These guys will comprise New York's forward corps. Only Dubinsky, Gaborik, and Callahan get over 13 minutes of 5on5 time per game, and the TOI is Nashville-esque evenly distributed. Meanwhile, the Caps have four such players, and some players under 10 minutes as well (NYR has none).

Quality of competition rankings (these may not be actual line combinations). Dashed lines indicate a difference of 0.100 or greater between the player above the line and the player below the line. I also included zone start, if you scroll right, but those I separated more subjectively. Again, Torts' Rangers are much more extreme than the Capitals.

I used colors to indicate whether I think the player is doing a good job in his role or not. Red means bad, yellow is decent, and green means very good. I was probably harsher on the Capitals' side. These are full-season numbers, and more recently, at least for the Caps, utilization and performance have improved on the whole.
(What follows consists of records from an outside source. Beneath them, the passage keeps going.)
Calculated properties

gaseous Rh(Me-amd)(CO), name: carbonyl(N,N'-dimethylacetamidinato)rhodium
functional: ωB97M-V//ωB97X-D3(BJ)
energy change on structural relaxation of the cation after vertical ionization: -0.35 eV
E(anion//anion) − E(anion//neutral): -0.46 eV

β-Si3N4 [P63/m], Ge on N's site, in its lowest form at each charge
functional: DFT-HSE06
remark: not checked against measurements
charge-state +3 relaxation volume, Fermi level pinned to the valence band edge: 3.5 Å³
relaxation volume in charge state +3 with the Fermi level at the conduction band minimum: 10.1 Å³
gradient of formation energy against tensile biaxial strain, (001) plane, charge +3, p-type limit (E_F at VBM): -303 meV/%
strain sensitivity of the defect formation energy under [100] uniaxial tensile stress, signed minimum over orientations (q = +3, Fermi level at VBM): -136 meV/%
strain coefficient of the formation energy (tension positive) for uniaxial loading along [100] with free lateral relaxation, most positive over orientations, charge +3, Fermi level at E_V: -25 meV/%

(10-10)-oriented 180° domain wall in ZnS with the wurtzite structure, (10-10) inversion domain boundary, IDB* structure, ε_xx = ε_yy = +4% with z ∥ c
functional: r²SCAN+rVV10
remark: this method missed its lab check
dilation across the domain wall: 8 pm

bare W(110) surface, etch step HF(g) → F (on 1 W) + H (on 2 W) (HF breaking its H-F bond), 1.13 nm² supercell
functional: r²SCAN+rVV10
zero-point vibrational energy correction to the barrier from the adsorbed state: -0.12 eV
zero-point vibrational energy correction to the TS energy, with separated reactants as the zero of energy: -0.10 eV
zero-point vibrational energy correction to the adsorption energy before reaction: 0.02 eV
zero-point vibrational energy correction to the reaction energy, separated reactants to product: -0.03 eV

slab model of the orthorhombic Pca21 HfO2 (011) surface (free-standing, 8 cation layers), P_s along c, 1 × (F⁻ on the + face, H⁺ on the − face) adsorbed per cell of area 37 Å²
functional: r²SCAN+rVV10
remark: not checked against measurements
mean bond length of F bound to 1 cation (at the polarization's positive face): 1.90 Å
mean Bader charge of F bound to 1 cation (at the polarization's positive face): -0.69 e
mean bond distance from O to its 2 nearest-neighbor cations at the surface the polarization points toward: 1.97 angstrom
average Bader charge of 2-fold coordinated O on the positive polar surface: -1.25 e
mean bond distance from O to its 3 nearest-neighbor cations at the surface the polarization points toward: 2.09 angstrom
average Bader charge of 3-fold coordinated O on the positive polar surface: -1.29 e

bulk ZnO (P63mc) in which calcium occupies 2.78% of the zinc positions (impurity density 1.2×10²¹ cm⁻³), regularly spaced neutral dopants, constrained to the pristine r2SCAN cell, no SO coupling
functional: LAK on r²SCAN geometries
remark: not checked against measurements
host-core-aligned shift of the valence band maximum (VBM) with doping: -0.007 eV
remaining spectral weight at the top of the valence band: 96 %
percentage contribution of calcium to the valence band maximum (VBM): 0.2 %
CBM energy of the doped crystal relative to the pristine CBM, after alignment at the host cores: 0.079 eV
CBM spectral weight: 96 %
percentage contribution of calcium to the conduction band minimum (CBM): 0.6 %

Ru_Nb in NbSi2(10-12) (Si-terminated, site depth 4.1 Å)
functional: RPBE on rescaled rev-vdW-DF2 geometries
remark: the same calculation in rev-vdW-DF2 missed its lab check on pure metals
formation energy of substitutional Ru on the Nb site (referenced to the elemental solids): 0.67 eV

pair of neutral S and Ca atoms in vacuum, lowest electronic state obtained, classical binary collision, repulsive part of the potential only, energy in the centre-of-mass frame
functional: scalar-relativistic ωB97M-V
remark: not checked against measurements
diffusion cross section at 100 eV: 3.39 Å²
diffusion cross section at 300 eV: 1.97 Å²
diffusion cross section at 1000 eV: 0.867 Å²
diffusion cross section at 3000 eV: 0.377 Å²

First-principles data

AgTi2ZrC [P4/mmm, tetragonal]
functional: r²SCAN
Zr 4d orbital occupancy per atom: 3.1
mean energy of the filled zirconium 4d states measured from the Fermi level: -2.21 eV
Ti 3d orbital occupancy per atom: 2.8
mean energy of the filled titanium 3d states measured from the Fermi level: -1.75 eV
Ag 4d orbital occupancy per atom: 9.7
mean energy of the filled silver 4d states measured from the Fermi level: -4.95 eV

GaInY3 [Fmm2, orthorhombic]
functional: r²SCAN
Ga 4s orbital occupancy per atom: 1.2
mean energy of the filled gallium 4s states measured from the Fermi level: -5.99 eV
Ga 4p orbital occupancy per atom: 2.6
mean energy of the filled gallium 4p states measured from the Fermi level: -1.38 eV

Ta3Ni5Sb5 [C2]
functional: r²SCAN
Ta 5d orbital occupancy per atom: 4.1
normalized first moment of the occupied Ta 5d projected density of states about the VBM: -2.75 eV
Ni 3d orbital occupancy per atom: 8.9
normalized first moment of the occupied Ni 3d projected density of states about the VBM: -2.40 eV
Sb 5s orbital occupancy per atom: 1.6
normalized first moment of the occupied Sb 5s projected density of states about the VBM: -9.88 eV

Ti5MnSe10 [P-1, triclinic]
functional: r²SCAN
Mn 3d orbital occupancy per atom: 5.4
mean energy of the filled manganese 3d states measured from the Fermi level: -3.62 eV
Ti 3d orbital occupancy per atom: 2.7
mean energy of the filled titanium 3d states measured from the Fermi level: -3.03 eV
Se 4p orbital occupancy per atom: 4.6
mean energy of the filled selenium 4p states measured from the Fermi level: -3.43 eV

Al4Co5Hf [P4/mmm, tetragonal]
functional: r²SCAN
Hf 5d orbital occupancy per atom: 3.2
mean energy of the filled hafnium 5d states measured from the Fermi level: -2.85 eV
Co 3d orbital occupancy per atom: 8.0
mean energy of the filled cobalt 3d states measured from the Fermi level: -2.04 eV
Al 3p orbital occupancy per atom: 2.4
mean energy of the filled aluminum 3p states measured from the Fermi level: -4.15 eV

V2NbAg2S6 [P-1, triclinic]
functional: r²SCAN
Ag 4d orbital occupancy per atom: 9.8
normalized first moment of the occupied Ag 4d projected density of states about the VBM: -4.24 eV
Nb 4d orbital occupancy per atom: 3.8
V 3d orbital occupancy per atom: 3.7
normalized first moment of the occupied V 3d projected density of states about the VBM: -2.16 eV
S 3p orbital occupancy per atom: 4.7

Zn3Au4MgLa2 [P-4m2, tetragonal]
functional: r²SCAN
La 5d orbital occupancy per atom: 2.4
mean energy of the filled lanthanum 5d states measured from the Fermi level: -2.38 eV
La 4f orbital occupancy per atom: 0.2
mean energy of the filled lanthanum 4f states measured from the Fermi level: -1.84 eV
Au 5d orbital occupancy per atom: 9.7
mean energy of the filled gold 5d states measured from the Fermi level: -4.92 eV

C20H12Cl4N2O2 [P-1]
functional: r2SCAN+rVV10
C 2p orbital occupancy per atom: 2.7
normalized first moment of the occupied C 2p projected density of states about the VBM: -4.72 eV
H 1s orbital occupancy per atom: 0.6
normalized first moment of the occupied H 1s projected density of states about the VBM: -5.75 eV
O 2p orbital occupancy per atom: 4.7
normalized first moment of the occupied O 2p projected density of states about the VBM: -5.00 eV

AlCa2Si [P21/m, monoclinic]
functional: r²SCAN
Al 3p orbital occupancy per atom: 2.9
mean energy of the filled aluminum 3p states measured from the Fermi level: -1.76 eV
Si 3p orbital occupancy per atom: 3.7
mean energy of the filled silicon 3p states measured from the Fermi level: -2.11 eV

YbCrTeO6 [P-31c]
functional: r2SCAN+U
Yb 5d orbital occupancy per atom: 1.0
normalized first moment of the occupied Yb 5d projected density of states about the VBM: -3.87 eV
Yb 4f orbital occupancy per atom: 13.1
normalized first moment of the occupied Yb 4f projected density of states about the VBM: -1.73 eV
Cr 3d orbital occupancy per atom: 4.1
normalized first moment of the occupied Cr 3d projected density of states about the VBM: -2.01 eV

LiLa3SnS7 [P63]
functional: r²SCAN
S 3p orbital occupancy per atom: 4.7
normalized first moment of the occupied S 3p projected density of states about the VBM: -1.85 eV

Fe11VSi4 [R-3m, rhombohedral]
functional: r²SCAN
V 3d orbital occupancy per atom: 4.0
mean energy of the filled vanadium 3d states measured from the Fermi level: -2.66 eV
Fe 3d orbital occupancy per atom: 6.9
mean energy of the filled iron 3d states measured from the Fermi level: -2.42 eV
Si 3p orbital occupancy per atom: 3.2
mean energy of the filled silicon 3p states measured from the Fermi level: -4.72 eV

Torts looks like he puts his best players to do the most work, taking tough assignments and tough zone starts. Boudreau is a bit more of a mixed bag. Ovechkin, Backstrom, and Johansson, though, have seen their quality of competition creep up and have all seen increasing Corsi, as well. Johansson, in fact, is about 52% Fenwick over the Caps' last 30 games. Sturm and Arnott have been able to handle tougher assignments, too.

In terms of Corsi, the teams look close with full-season numbers, but I think that more recent numbers would indicate the Caps are clearly ahead. Offensive skill also is clear advantage to Washington.

Advantage Washington.


On defense, the Rangers and Capitals are close. The Rangers and Caps distribute zone starts fairly evenly. The Rangers do have a bit of a problem, though, when it comes to matchups. Take a look:

I refuse to believe Poti is actually a "red." If I'm right, that gives the Capitals 6 good defensemen, to 4 for the Rangers (and only 3 that are recently versed in playing tough minutes, compared to 6 for the Capitals). Marc Staal is as good as any Caps defenseman, but at very other place on the depth chart the Caps come out ahead, particularly after Girardi.

Advantage Washington.


The goaltending is close (that difference between Lundqvist and Neuvirth in ESSv% is only a goal over 5 or 6 games). Moreover, Lundqvist has played 68 games, not letting his backup Martin Biron play since February 7th (about 25 games). I think the slim advantage to New York here is negligible.


Special teams

There are a few ways to look at special teams: efficiency, shots, goals per game, and shots per game (which factor in drawing/taking penalty-ability).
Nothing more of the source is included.